_Exercise directions_: According to the selected excerpt on California new-home sales, in which city is HWMI based?

---------- Selected excerpt

Wednesday, November 11th, 2009

Today’s News Synopsis:

The CBIA report shows that September sales for new-home communities have decreased by 11 percent from 2008. Foreclosure activity increased by 5 percent from August to September. According to Trulia, nearly 26 percent of homes were decreased in price from the previous month, and the total value of those price reductions is $28.1 billion.

In The News:

CBIA - “California New-Home Sales Down Again in September, CBIA Announces” (11-11-09)

“The monthly CBIA/Hanley Wood Market Intelligence (HWMI) New-Home Sales and Pricing Report showed that sales in new-home communities of 10 units or more were 11 percent below September 2008, an improvement from the 13 percent year-over-year decline last month and the much higher declines in previous months. During September, 2,310 new homes and condominiums were sold in the subdivisions tracked by Costa Mesa-based HWMI, compared to 2,580 in September 2008. Sales of single-family homes were down by 17 percent, while sales of townhomes and ‘plexes’ – duplexes, triplexes, etc. – were down 11 percent and sales of condominiums were 12 percent higher than a year ago.”

--------------------
---------- Given information

formula & space group & system & functional & remark & result & measured \\
\hline
Hf$_5$In & P-62m, No. 189 & - & DFT (PBEsol) & - & room-temperature resistivity 85.9 μΩ·cm & - \\
Ta$_2$ZnGa$_3$ & R-3m, No. 166 & - & PET-MAD-S 1.6 (machine-learned potential) & - & bulk modulus 164 GPa & - \\
YTiCu2 & P4/mmm & - & PBEsol+SOC & - & net spin moment 0.17 μ_B/atom & - \\
Ga$_2$In$_2$AlN$_5$ & R-3m, No. 166 & - & HSE06 hybrid DFT & - & calculated E$_g$ 2.32 eV & - \\
Fe$_6$Ga$_2$C & P4/mmm, No. 123 & - & MACE-MPA-0 (machine-learned potential) & - & heat of formation -0.10 eV/atom & - \\
MgCd$_4$ZnSe$_6$ & P3m1, No. 156 & - & GLLB-SC & - & conduction-band effective mass 0.13 mₑ & - \\
BeHg$_2$Zn$_2$Se$_5$ & I-4m2, No. 119 & - & HSE06 hybrid DFT & - & calculated E$_g$ 1.35 eV & - \\
RuGa$_3$ & P4$_2$/mnm, No. 136 & - & HSE06 hybrid DFT & - & heat of formation -0.52 eV/atom & - \\
PdFeOTe & P4/nmm, No. 129 & pressure: 3 GPa & HSE06 hybrid DFT & - & density of electronic states g(E) within roughly 0.2 eV on either side of the Fermi level 0.319 states/eV per atom; spin polarisation in the vicinity of the Fermi level 1.26 %; maximum site-projected spin moment 3.702 Bohr magnetons & - \\
Sc$_5$In & P-62m, No. 189 & - & DFT (PBEsol) & - & mass per unit volume 4.098 g cm⁻³; nearest-neighbor distance averaged over all atoms 3.129 Å; cell parameter a 5.583 Å; length of lattice vector c 5.097 Å; mean bond length between the Sc site and its 12 nearest neighbours 3.194 Å & - \\
AlBN$_2$ & P-4m2, No. 115 & (110) in-plane biaxial strain of +0.75% & DFT-LDA & - & V/N 8.0 A^3/atom & - \\
BeS & P4/nmm & - & DFT-LDA & - & Γ-point frequency of the computational cell's topmost phonon branch 698.4 cm⁻¹ & - \\
MgPtP & P-6m2, No. 187 & - & SCAN & - & calculated E$_g$ 0.00 eV & - \\
CaSnWO$_6$ & P312, No. 149 & - & r2SCAN meta-GGA & - & conduction-band effective mass 0.77 mₑ & - \\
Sn$_4$Ge$_7$Si & P3m1, No. 156 & (0001) in-plane biaxial strain of -1% & HSE06 hybrid DFT & - & calculated E$_g$ 0.00 eV & - \\
TiV$_2$Ru & F-43m, No. 216 & - & HISS & - & calculated E$_g$ 0.00 eV & - \\
LaScF6 & Fm-3m & - & SevenNet-l3i5 (machine-learned potential) & without LO-TO splitting & maximum zone-center phonon frequency (no LO-TO splitting) 597 cm⁻¹ & - \\
K$_2$PtTe$_2$ & Immm, No. 71 & - & PET-OMAD-S (machine-learned potential) & - & V/N 31.8 A^3/atom & - \\
SrAg$_2$Si$_2$ & I4/mmm, No. 139 & fixed SrAg$_2$Zn$_2$ cell & HSE06 hybrid DFT & - & density of electronic states g(E) within roughly 0.2 eV on either side of the Fermi level 0.304 states/eV per atom & - \\
Sc$_4$TiNbIn$_6$ & I4/mmm, No. 139 & - & DFT (PBEsol) & - & lowest optical-branch frequency at the BZ center (negative for an imaginary mode) 71.70 cm⁻¹ & - \\
antiperovskite Sr3SnO & Pm-3m & +1.6% uniaxial strain along [001], other dimensions held & r2SCAN meta-GGA & - & lowest optical-branch frequency at the BZ center (negative for an imaginary mode) 80.79 cm⁻¹ & - \\
Mg4Co & I4/m & - & WC & - & calculated E$_g$ 0.00 eV & - \\
Zr2Nb2CO3 & Cmmm & - & MACE-MPA-0 (machine-learned potential) & doubtful: it relaxed to a cell whose proportions differ from the given one's by over 8% & G$_{VRH}$ 53.06 GPa; polycrystalline Young's modulus (Hill) 146.8 GPa; polycrystalline Poisson's ratio ν (Hill average) 0.383; longitudinal acoustic velocity (polycrystalline average) 6.151 km s⁻¹; polycrystalline shear wave velocity 2.679 km s⁻¹; Debye temperature from elastic constants 393.2 K & - \\
BaMgOPo & P6$_3$mc, No. 186 & (0001) in-plane biaxial strain of +2% & DFT-LDA & - & V/N 27.7 A^3/atom & - \\
Hf2VCN2 & Cm & - & DFT (PBEsol) & doubtful & room-temperature resistivity 187.2 μΩ·cm & - \\
KIrS$_2$ & R-3m, No. 166 & - & DFT (PBEsol) & - & C13 43.37 GPa; C33 84.52 GPa; C44 36.43 GPa; polycrystalline Poisson's ratio ν (Hill average) 0.261; longitudinal acoustic velocity (polycrystalline average) 4.621 km s⁻¹; polycrystalline shear wave velocity 2.627 km s⁻¹ & - \\
yttrium oxyiodide & R-3m, No. 166 & - & HSE06+D3 & - & V/N 23.6 A^3/atom & - \\
boron subphosphide & R-3m, No. 166 & pressure: 5 GPa & DFT (PBEsol) & without LO-TO splitting & maximum zone-center phonon frequency (no LO-TO splitting) 1090 cm⁻¹ & - \\
SrAg$_2$GeS$_4$ & I222, No. 23 & fixed BaAg$_2$GeS$_4$ cell & v2-sregTM & - & calculated E$_g$ 0.79 eV & unstrained SrAg2GeS4 (tetragonal Ag2BaGeS4 type, I-42m): band gap 1.73 eV (powder, diffuse reflectance) \\
BeHg$_3$SeTe$_3$ & R3m, No. 160 & - & DFT (PBEsol) & without LO-TO splitting & maximum zone-center phonon frequency (no LO-TO splitting) 458 cm⁻¹ & - \\
HfTa$_5$Sn$_2$ & P-4m2, No. 115 & - & mBEEF & - & heat of formation -0.08 eV/atom & - \\
SrMg$_2$Bi$_2$ & I4/mmm, No. 139 & - & DFT (PBEsol) & - & 589 nm reflectivity 51.73 %; index of refraction at 589 nm 4.921; imaginary part of the refractive index at 589 nm 2.391; index of refraction at 193 nm 0.553; imaginary part of the refractive index at 193 nm 1.965 & - \\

--------------------

_Answer section_: Costa Mesa